About Starting School
This is a story involving our son Andrew, who has been a guitarist with the ARIA award-winning rock group Karnivool for about half his life. Karnivool obviously has been a successful group, not only because of the ARIA but the fact the group has had three gold ‘records’. This story took place in Kununurra, a beautiful place to live and to visit, whether in the ‘wet’ or the ‘dry’.
My family and I shifted to Kununurra at the start of the year I was appointed District Director of Education for the Kimberley.
It had been quite a move because Kununurra is in the north-east of the Kimberley, about 20 kms from the Northern Territory border. In the year previous, I’d been principal of Nulsen Primary School in Esperance which is on the southern coast of Western Australia, about 800 kms south-east of Perth, the state capital. The day we left Esperance for Kununurra, the maximum temperature was 15 degrees, while the next day in Kununurra, it reached 45 degrees with very high humidity.
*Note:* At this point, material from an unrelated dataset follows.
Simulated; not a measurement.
{"formula": "Ti4MnGa3", "space_group": "Pmm2", "property": "electric field gradients and quadrupole couplings", "method": {"name": "r²SCAN", "program": "dft", "known_error": "In our tests on 74 crystals, none a known magnet or with a U, 83 quadrupole couplings lay typically 10% from the measured ones, but small ones can be far off, and in four salts with nearly degenerate d orbitals Fe's Mössbauer splittings were mostly 1.6 to 3 times too large."}, "notes": ["The gradients are for atoms at rest. Vzz is the tensor's principal value of largest size. A coupling is the size of eQVzz/h, for the isotope's tabulated quadrupole moment Q (Stone, IAEA, INDC(NDS)-0833, 2021). A site's number counts its element's sites in the structure's order.", "The gradients are those of the magnetic state, whose order, uneven filling of the orbitals or slight distortion can give a site a gradient or an asymmetry that the structure's symmetry forbids. Where it makes a site's atoms differ, the largest is given. An NQR line leaves out the hyperfine field of that order, which would split it.", "The remaining notes are on the crystal's structure and ground state.", "r²SCAN can give a metal moments that are too large, or that the real one lacks, and can choose the wrong order."], "caution": "Some of these results are doubtful; see the notes after them.", "structure": {"cell": {"a": 3.098, "b": 4.058, "c": 10.099}, "sites": [["Ti", "1a", 0, 0, 0], ["Ti", "1b", 0, 0.5, 0.3276], ["Ti", "1c", 0.5, 0, 0.5083], ["Ti", "1d", 0.5, 0.5, 0.8182], ["Mn", "1a", 0, 0, 0.7429], ["Ga", "1b", 0, 0.5, 0.5898], ["Ga", "1c", 0.5, 0, 0.2428], ["Ga", "1d", 0.5, 0.5, 0.0875]], "relaxed_in": "r²SCAN", "starting_structure": "a guess, made by putting other elements into a known structure and scaling its cell"}, "values": {"sites": {"Ti1": {"Vzz_1e21_V_per_m2": -3.02, "asymmetry": 0.66, "isotope": "49Ti", "quadrupole_coupling_size_MHz": 18.0, "highest_NQR_line_MHz": 3.69}, "Ti2": {"Vzz_1e21_V_per_m2": -3.12, "asymmetry": 0.61, "isotope": "49Ti", "quadrupole_coupling_size_MHz": 18.7, "highest_NQR_line_MHz": 3.84}, "Ti3": {"Vzz_1e21_V_per_m2": -2.52, "asymmetry": 0.93, "isotope": "49Ti", "quadrupole_coupling_size_MHz": 15.1, "highest_NQR_line_MHz": 2.93}, "Ti4": {"Vzz_1e21_V_per_m2": 2.42, "asymmetry": 0.53, "isotope": "49Ti", "quadrupole_coupling_size_MHz": 14.5, "highest_NQR_line_MHz": 3.01}, "Mn": {"Vzz_1e21_V_per_m2": 1.72, "asymmetry": 0.19, "isotope": "55Mn", "quadrupole_coupling_size_MHz": 13.7, "highest_NQR_line_MHz": 4.08}, "Ga1": {"Vzz_1e21_V_per_m2": 9.85, "asymmetry": 0.11, "Vzz_axis": "along a", "isotope": "69Ga", "quadrupole_coupling_size_MHz": 40.7, "highest_NQR_line_MHz": 20.4}, "Ga2": {"Vzz_1e21_V_per_m2": 5.04, "asymmetry": 0.07, "Vzz_axis": "along a", "isotope": "69Ga", "quadrupole_coupling_size_MHz": 20.9, "highest_NQR_line_MHz": 10.4}, "Ga3": {"Vzz_1e21_V_per_m2": 5.06, "asymmetry": 0.17, "Vzz_axis": "along a", "isotope": "69Ga", "quadrupole_coupling_size_MHz": 20.9, "highest_NQR_line_MHz": 10.5}}}, "ground_state": {"method": "r²SCAN", "program": "dft", "energy_above_hull_meV_per_atom": 114, "magnetic_order": "ferrimagnetic"}, "notes_on_the_results": {"notes": ["By Löwdin's projections, Ga1's p orbital along the axis of Vzz holds 0.78 electrons, and the two across it 1.02 each on average; Ga2's p orbital along the axis of Vzz holds 0.79 electrons, and the two across it 0.88 each on average; Ga3's p orbital along the axis of Vzz holds 0.80 electrons, and the two across it 0.89 each on average. These counts move charge from anions to cations, so they compare only between sites with like neighbours, and to about 0.03 electron. In our tests such counts followed large changes of a gradient, but not always those of about 10%.", "At Ti1, Ti2, Ti3, Ti4 and Mn, a coarser mesh of k-points may change the gradient by up to a quarter, or by 0.04 × 10²¹ V/m² where it is small.", "Where the asymmetry is near 1, Vzz's sign and axis say little.", "The remaining notes are on the crystal's structure and ground state.", "The crystal's relaxation moved far from the starting structure.", "The crystal lies 114 meV per atom above another structure of this formula, one from our own calculations in space group I4/mcm."]}, "run_times": {"this_property": ["r²SCAN single point with electric field gradients, 2 runs (8 atoms, spin-polarised): 2.2 min (1,408 k-points) and 3.5 min (3,060 k-points) on 16 vCPUs (AMD EPYC).", "r²SCAN single point (8 atoms, 768 k-points, spin-polarised): 75 s on 16 vCPUs (AMD EPYC).", "Together these used 1.8 vCPU-hours."]}}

But Kununurra and the East Kimberley are such scenic places, whether in the ‘wet’ with huge downpours for days on end when a cyclone passes off the northern coast causing white lace curtains of rain in the many valleys and gorges around the town, or in the dry when the humidity has gone and been replaced by gentle easterly breeze and temperatures around thirty degrees.
And the surrounding countryside is startling to behold, particularly the Cockburn Range (below)
But the story I’m telling is about Andrew’s first day at school at Kununurra District High School.
As parents, his mother and I had a day where we wondered how things were for him in terms of friends and if he was enjoying himself: all the things that concern parents when their children first attend school.
Anyway, that afternoon, I was in the District Office working but Karen, his mum, went to collect him n the car.
“So how was your day, dear?” she immediately asked.
“It was good Mum and we’ve got a lot of those Agoribiginal kids in my class. But Mum, what does puck mean?”